In France, yes, he continued. In France, you need just the one certificate, and you can repair anything. But here in Belgium, you need six different certificates, depending on the type of work you have to carry out. And in addition, you need a separate certificate for each region. One for Flanders. One for Wallonia. One for Brussels. So that makes nine different certificates, compared to one for the whole of France.
It’s complicated, he says.
No one understands Belgium, not even the Belgians. The country has four regional governments. It has three linguistic governments. It even has four national anthems. And no one knows the words, no matter which one they sing.
Non, peut-être, they often say. No, but maybe.
It was different when Belgium was created in 1830. The official language was French. The capital was Brussels. The Constitution could be read in ten minutes. Simple.
But the country changed over the years in response to democratic pressures. The country split into four regions. Dutch and German became official languages. Namur and Eupen became regional capitals.
Now the country has 60 government ministers. Its environment policy, for example, is decided by four different ministers, each with a different plan. It has different speed limits in different regions.

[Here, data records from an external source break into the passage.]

First-principles data

DFT (LDA) predicts that magnesium sulfide (F-43m, no. 216) has a computed Eg of 3.37 eV.

PBE+D3 gives MgO3Zn2 (Imm2, no. 44) (under 15 GPa) a computed Eg of 1.71 eV. Experimentally, MgO3Zn2 (alloy, P63mc) has a band gap of 3.99 eV (film, optical transmission).

hybrid DFT (HSE06) gives a 2D form of HfSSe a computed Eg of 1.36 eV.

PBE0@PBE predicts that ordered AgCl0.25I0.75 (P3m1, no. 156) (under uniaxial strain of +2% in the [11-20] direction) has a computed Eg of 2.83 eV.

LDA (VWN) gives In2N3Y (C2/c, no. 15) (-4.5% (001) biaxial strain) a computed Eg of 1.18 eV.

DFT (r2SCAN) gives ordered Ge0.125Si0.875C (P3m1, no. 156) (under uniaxial strain of +2% in the [0001] direction) a computed Eg of 2.20 eV.

RPBE predicts that Mn2PtNi (Pmmm) (remark: doubtful) has a computed Eg of 0.00 eV.

vdW-DF-C09 gives MoReS2Se2 (P3m1) a computed Eg of 0.00 eV.

hybrid DFT (HSE06) predicts that ordered Si0.125Ge0.875 (P-43m, no. 215) has a computed Eg of 0.69 eV.

HSEsol predicts that ScBa2Au3O7 (Pmmm) (at 8 GPa) has a computed Eg of 0.00 eV.

r2SCAN0 predicts that O5TaV (Pm, no. 6) has a computed Eg of 2.89 eV.

DFT-PBEsol predicts that Fe2GaInO6 (P-3m1, no. 164) (ISPIN = 1) has a computed Eg of 0.00 eV.

RPBE gives CdHg2Te8Zn5 (Pm, no. 6) a computed Eg of 0.79 eV.

HSEsol predicts that ordered InP0.5As0.5 (R3m, no. 160) has a computed Eg of 0.46 eV.

TPSS predicts that LaO6Pb2Ta (C2/m, no. 12) has a computed Eg of 1.91 eV.

DFT (r2SCAN) gives FeMnNi2P2 (Pmn21, no. 31) (under uniaxial strain of +2% in the [100] direction) a computed Eg of 0.00 eV.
[G0W0 with the Bethe-Salpeter equation (from r2SCAN)] Ca2MoO5 (C2, monoclinic): calculated optical gap by G0W0 and the Bethe-Salpeter equation = 3.44 eV, energy of the lowest direct exciton by G0W0 and the Bethe-Salpeter equation = 3.44 eV, calculated binding energy of the exciton that the optical gap counts = 1.80 eV
[r2SCAN+rVV10] Tl2Cu2SnS4 (Ibam, orthorhombic): magnetic moment = 0.00 μB/atom
[r2SCAN+U] Ba2YFeO5 (P21/c, monoclinic), neutral Fe vacancy: change of the net moment by a vacancy = 4 μB
[r2SCAN+rVV10] InGaSnTe (Cc, monoclinic): volume = 32.5 Å³/atom
[DFT (r2SCAN)] Ag24SeS7F8(01-12) (R3, rhombohedral): surface energy = 0.36 J/m2
[DFT (r2SCAN)] Pd7Ag (Fm-3m, cubic): density = 11.63 g/cm³, energy above competing phases = 3 meV/atom, cohesive energy = 3.96 eV/atom, states at Fermi level = 1.14 per eV per atom
[DFT (r2SCAN)] ZrTiIr(013) (Imma, orthorhombic): surface energy = 2.43 J/m2
[DFT (r2SCAN)] Tb5ZnS4 (I4/m, tetragonal): density = 7.46 g/cm³, energy above competing phases = -5 meV/atom, states at Fermi level = 0.31 per eV per atom
[a learned potential (on structures that it relaxed and DFT didn't)] BaCu2O2 (I41/amd, tetragonal), ion: O, by: vacancy, directions: 1: migration barrier for O by vacancies along the easiest path, by a learned potential = 0.63 eV
[DFT (r2SCAN)] Ca4PdO6(11-20) (R-3c, rhombohedral): ionization potential = 4.29 eV
[DFT (r2SCAN)] Mo5Ge3(110) (I4/mcm, tetragonal): surface energy = 1.72 J/m2
[DFT (r2SCAN)] BaY2Si2O7F2 (P-1, triclinic): magnetic moment = 0.00 μB/atom
[hybrid DFT (HSE06)] Sr3Al2As4 (C2/c): calculated least direct gap = 1.78 eV
[r2SCAN+U] maricite-type AgMnVO4, neutral O vacancy, O-rich: formation energy = 4.25 eV
[DFT (r2SCAN)] TaMn3Pt12(114) (P4/mmm, tetragonal): adsorption energy of CO by r2SCAN = -2.00 eV, adsorption energy of C by r2SCAN = 1.68 eV, adsorption energy of C less that of CO by r2SCAN = 3.68 eV
[r2SCAN+rVV10] Sc2AuZn(101) (P4/mmm, tetragonal): surface energy = 1.65 J/m2
[DFT (r2SCAN)] Sr3Pd2Zn2P4(0001) (P-3m1, trigonal) (remark: on (0001), S next to Zn, H to P): barrier to splitting adsorbed H2S in r2SCAN = 0.33 eV, energy of H2S's fragments side by side in r2SCAN = -0.24 eV, transition-state energy for splitting H2S in r2SCAN = -0.062 eV
[DFT (r2SCAN)] Mg2CdTeSe2(010) (Cmc21, orthorhombic): adsorption energy of whole H2 in r2SCAN = -0.11 eV
[DFT (r2SCAN)] ZrGe2O6 (P-31m), (11-22) surface: surface energy = 1.46 J/m2
[RPBE] YRhCd2(010) (Cmcm, orthorhombic) (remark: on (010), next to Cd, Rh and Y): barrier to splitting gaseous N2 in RPBE = 1.30 eV, barrier to splitting adsorbed N2 in RPBE = 1.55 eV, transition-state energy for splitting N2 in RPBE = 1.302 eV, energy of N2's fragments side by side in RPBE = 0.32 eV
[r2SCANh] Ag16BiGa7Al8S32 (I-4, tetragonal): density = 4.38 g/cm³, energy above competing phases = 17 meV/atom
[DFT (r2SCAN)] Li2MoO4 (R-3): calculated band gap = 4.84 eV
[DFT (r2SCAN)] Pd3Ga7 (Im-3m, cubic): calculated band gap = 0.00 eV
[DFT (r2SCAN)] Li2TiSiO5 (P4/nmm): volume = 10.1 Å³/atom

| compound | symmetry | case | expt. | functional | remark | result |
|---|---|---|---|---|---|---|
| W2TeO9 | Cmmm | - | - | PBEsol | - | volume 14.9 Å³ per atom |
| ZrHf3Si4 | Cmc21 | Cmc21 order with 40% unlike pairs | - | PBEsol | - | volume 16.8 Å³ per atom |
| PbSiGe2 | P-4m2 | - | - | PET-OMat-S (machine-learned potential) | without LO-TO splitting | highest zone-center phonon frequency 332 cm⁻¹ |
| ReSnSe4 | P2/m | - | - | LDA (VWN) | - | density of states within about 0.2 eV of the Fermi level 0.829 states/eV per atom; largest spin moment on one atom 0.002 μB |
| Sc4Se3Te3 | P2/m | - | - | LDA | - | formation energy -1.48 eV per atom |
| WGeSi | Ibam | -2.4% uniaxial strain along [010] | - | PBEsol | - | density of states within about 0.4 eV of the Fermi level 0.206 states/eV per atom; energy relative to the unstrained cell 11.65 meV/atom; uniaxial stress, positive in tension -11.07 GPa |
| Zn2CdMg3Te6 | P3m1 | - | - | PBE0@PBE | - | calculated band gap 2.65 eV |
| Co3Pd | Pm-3m | - | - | PET-OMat-S (machine-learned potential) | without LO-TO splitting | highest zone-center phonon frequency 236 cm⁻¹ |
| wurtzite CdTe | P6_3mc | - | CdTe (F-43m): bulk modulus 42.9 GPa | PBEsol+D3(BJ) | - | bulk modulus 46 GPa |
| ZrPbS2F2 | P4mm | - | - | SevenNet-0 (machine-learned potential) | - | lowest optical phonon at the zone centre (negative if imaginary) 31.81 cm⁻¹ |
| In2SeS | P6_3mc | - | - | PET-MAD-S 1.6+D3(BJ) (machine-learned potential) | - | formation energy -0.71 eV per atom |
| AlYSi | Cmcm | - | volume 19.57 Å³/atom (diffraction) | PBEsol | - | volume 19.2 Å³ per atom |
| Ba2BiTaO6 | R-3 | -3% biaxial strain in the (10-10) plane | Ba2BiTaO6 (R-3): band gap 3.2 eV (film, 40 nm, optical absorption) | PBEsol | - | calculated band gap 2.00 eV |
| Zr3Hf2N5 | R-3m | +1% uniaxial strain along [010] | - | r2SCAN | - | density of states within about 0.2 eV of the Fermi level 0.312 states/eV per atom; energy relative to the unstrained cell 1.400 meV/atom; uniaxial stress, positive in tension 3.831 GPa |
| Al6Cu2Ir | P2/m | at 16 GPa | - | r2SCAN | - | density of states within about 0.2 eV of the Fermi level 0.279 states/eV per atom |
| AgCuAs2S2 | Pmn21 | -1% biaxial strain in the (010) plane | - | PBE | - | lattice constant a 3.854 Å; lattice constant b 11.98 Å; lattice constant c 5.648 Å; density 4.906 g/cm³; mean distance to the nearest neighbour 2.325 Å; shortest distance from Cu to its first shell of neighbours 2.321 Å |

Some people argue that it is an impossibly complex system that needs to be radically reformed. But no one knows how. And so we just have to put up with it.
I have just been to the local commune to apply for a Belgian passport, which I need because my country has decided to leave the European Union. Without Belgian citizenship, I don’t know what will happen. I could end up living in a damp cottage in Scotland with a wet dog as my only friend.
So on a recent Monday morning, I set off in the rain clutching a fistful of documents that cost a small fortune to obtain, including a birth certificate and an authenticated translation done by an odd Belgian woman with a cluttered office in her front living room.
Anyway, I wait in line in the town hall, clutching the little ticket with my number. My slot arrives and I proudly hand over the pile of documents. It is all going smoothly, until –
Ah non, monsieur, the woman says, shaking her head sadly.
My birth certificate is the wrong size. It should be long and thin, like the example she shows me.
I try to explain. She is showing me an English birth certificate, but I was born in Scotland, where they issue a different type of birth certificate. Ah non. It does not conform.
I remember when Barack Obama was running for the office of president. “Yes we can,” he told the voters. He wouldn’t stand a chance in Belgium. No we can’t, is how you win an election here.
I guess it will all work out in the end. It usually does. Except when it doesn’t. Non peut-être. No but maybe, you might say.